After all, a conventional family office gets by on roughly the same terms as other wealth managers, taking about 1% of the assets every year.

On that basis, you’d need $4 billion simply to justify Epstein, much less the other people and activities in the office.

Black already had a family office that grew out of his professional office. I don’t think he was spending $40 million a year on it. After all, he runs his own money.

But a few people to handle staffing, legal and property management is par for the course when you’re a mere billionaire. As Apollo went stratospheric, operational needs scaled too.

Black got a yacht. He got his own plane. He kept buying art. The family foundation bloomed.

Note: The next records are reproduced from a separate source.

compound & space group & theory & estimated VBM–CBM gap [eV] \\
\hline
AlAsO3 & R3c & ML-hybrid DFT (HSE06) & 5.33 \\
rhombohedral Bi1 Cu1 O6 Sc1 & R3, #146 & ML-hybrid DFT (HSE06) & 1.58 \\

Predictions of a model fitted to DFT for materials that may not exist (not first-principles results).

ML-r2SCAN run on (101) tetragonal Co3Fe8Mn surface [I41/a, tetragonal] finished: specific surface energy = 2.61 J/m2
ML-r2SCAN+D3 run on a-Ge22As9Sb21Se48 (at.%) (remark: a learned potential made the glass) finished: estimated bandgap without tail states = 1.36 eV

| crystal | symmetry | theory | remark | result |
|---|---|---|---|---|
| CsNaCa₆Ge₂Sb₂ | P2/m | ML-DFT-r2SCAN | - | incompressibility 23.2 GPa |
| film of R3̄m PtTe(0001) on C2/m CuAl(112̄) | - | ML-r²SCAN+rVV10 | this method failed a lab check | work of interfacial separation 1.24 J/m² |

Epstein wanted and probably needed the cash, so he kept looking for ways to ingratiate himself, basically becoming family CEO and alienating everyone else in the process.

He claimed credit for ideas that weren’t ultimately his. Ultimately Black kicked him out and restructured the office.

To be fair, the paper trail contains a lot of weird errors and gaps that you’d find in an organization where morale and expertise don’t add up the way they should.

The kind of office that embraces a Jeffrey Epstein in the first place has problems. He recommended the lawyer who built that initial GRAT and then he came back to poke holes in it when he needed cash.

A strong organization would do it right the first time or at least learn from its mistakes. It would get stronger with time.

Let’s hope the Black family office is in that place now. And if you have clients who need truly massive amounts of support, don’t worry about the fees.

It’s all part of the package.

And Black is rich enough now that he's promised to donate $200 million to women's causes as an apology for working with Epstein in the first place.